Sean L. Field, Isabelle of France

She gathered Bonaventure and other worthy Franciscans to help plan Longchamp and to assist in writing its Rule. The official name of the house was The Humility of the Blessed Virgin Mary. Isabelle wanted the sisters to be called “Lesser Sisters” (Sorores Minores), to parallel the Lesser Brothers (Fratres Minores), but the Vatican had banned this terminology. Isabelle successfully used her political skill not only to gain the title for her Sisters in the second revision of the Rule, but also to have her Rule approved for other houses.

The Longchamp model of Lesser Sisters spread through France, Belgium, Italy, Spain and England, and were the most numerous of the Franciscan houses for women, being destroyed in France only by the Revolution and in England by Henry VIII’s dissolution of the monasteries.

As well as her active political work in founding Longchamp, Isabelle was a model of Christian faith and devotion. Like her brother King Louis, she was told to moderate her discipline, and by our standards her prayer-regime was extreme. Her contemporaries, however, came to see her as a healer and miracle-worker.

No doubt she organised her life so that Longchamp would become a place of pilgrimage with her body as a locus of power and healing, but there are no reasons to doubt her sincerity that this was God’s will for her and the House she founded.

As a Franciscan, her central insight into Francis was that the key to Christianity is the way of littleness. Humility, not poverty is the foundation on which to build Franciscan spirituality. Whether you are born to the highest station in the land or the least, serving God is putting the Other – and others – before self.

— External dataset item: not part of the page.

ML-r2SCAN+U predicts that Rb3MnH7 in Cm has a mh of 31.5 m₀. ML-r²SCAN gives TmYZr2O7 in Imma, orthorhombic a modulus of rigidity of 99 GPa. ML-r2SCAN+rVV10 predicts that Nb2PTe2 in R-3m has a bare plasma frequency ωpl of 3.43 eV. ML-r²SCAN predicts that Au2O2(SO4) in Pc, monoclinic has a mh of 5.8 m₀. ML-r2SCAN+rVV10 with HSE06 band edges predicts that the interface between Hf (0001) and MgCO3 (10−14) has an n-type Schottky barrier of 2.07 eV. ML-r²SCAN predicts that HgCd2S3 in Imm2, orthorhombic (remark: without LO-TO splitting) has a highest Γ-point phonon frequency of 288 1/cm. ML-r²SCAN gives Cr2Ni5Ru in Immm a modulus of rigidity of 102 GPa. ML-r²SCAN predicts that V4Mo3O in P4/mmm, tetragonal has a bare plasma frequency ωpl of 4.77 eV. ML-r²SCAN gives Th8Al4H11 in I4/mcm a ΔEf of -0.48 eV/atom. ML-r2SCAN with hybrid band edges gives amorphous In0.7La0.3O0.91N0.39 on GaN (remark: a learned potential made the glass; this method failed a lab check) a conduction band discontinuity ΔEc (positive if higher in In0.7La0.3O0.91N0.39) of -0.95 eV. ML-r2SCAN+rVV10 with HSE06 band edges predicts that the interface between Cu (001) and SnO2 (101) has an n-type Schottky barrier of -0.05 eV. ML-r2SCAN with HSE06 band edges gives 4H-SiC (0001) contacted by V3Pt (remark: this method failed a lab check) an n-type Schottky barrier of 1.06 eV. ML-r2SCAN with HSE06 band edges gives N on O's site in BaZr5O11 in P21/c (remark: further charges may be stable) an acceptor ionization energy (0/−) of 1.96 eV. ML-r²SCAN gives a (101)-oriented ScCu2Ge2 surface in I4/mmm, tetragonal a work function of 3.65 eV. ML-r²SCAN predicts that Zn2Ga2O5 in P2_1, monoclinic has an optical dielectric constant calculated with r2SCAN of 3.69. ML-r²SCAN gives Sr2(O2)2·H2O in Fmm2 an incompressibility of 48.2 GPa.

Her adviser, Brother Gilbert of Tournai OFM, taught her that desire for God would bring a “burning desire carrying one into the loved one, entering and penetrating and going over into the loved one itself.” Losing oneself in God is part of the way of littleness leading to ultimate recognition that all creation is a path back to God.

Isabelle of France may not have joined other Franciscan women Elizabeth of Hungary or Agnes of Prague, or even her brother Louis IX, as a Saint of the Church, but she is blessed because she enabled many others to find the way of littleness that lead them to God.

Questions for mulling over or discussion:

  1. Why would the French royal family, the Capets, put such store on the saintliness of the whole family? How important was the connection between the perception of holiness and its reality?
  2. Speculate! Guess! Why did Isabelle want the Sisters in her monastery to be called Little Sisters? For whose benefit would they be given this privilege? How would the Sisters live up to the title?
  3. In the end, Isabelle was as concerned about lay spirituality as she was about the spirituality of religious sisters. What lessons can we take as secular Christians from her efforts?

Isabelle’s story is told in Sean L. Field, Isabelle of France: Capetian Sanctity and Franciscan Identity in the Thirteenth Century, Notre Dame, IN: University of Notre Dame Press, 2006. [Capet was the family name of Isabelle and Louis, hence ‘Capetian Sanctity’.]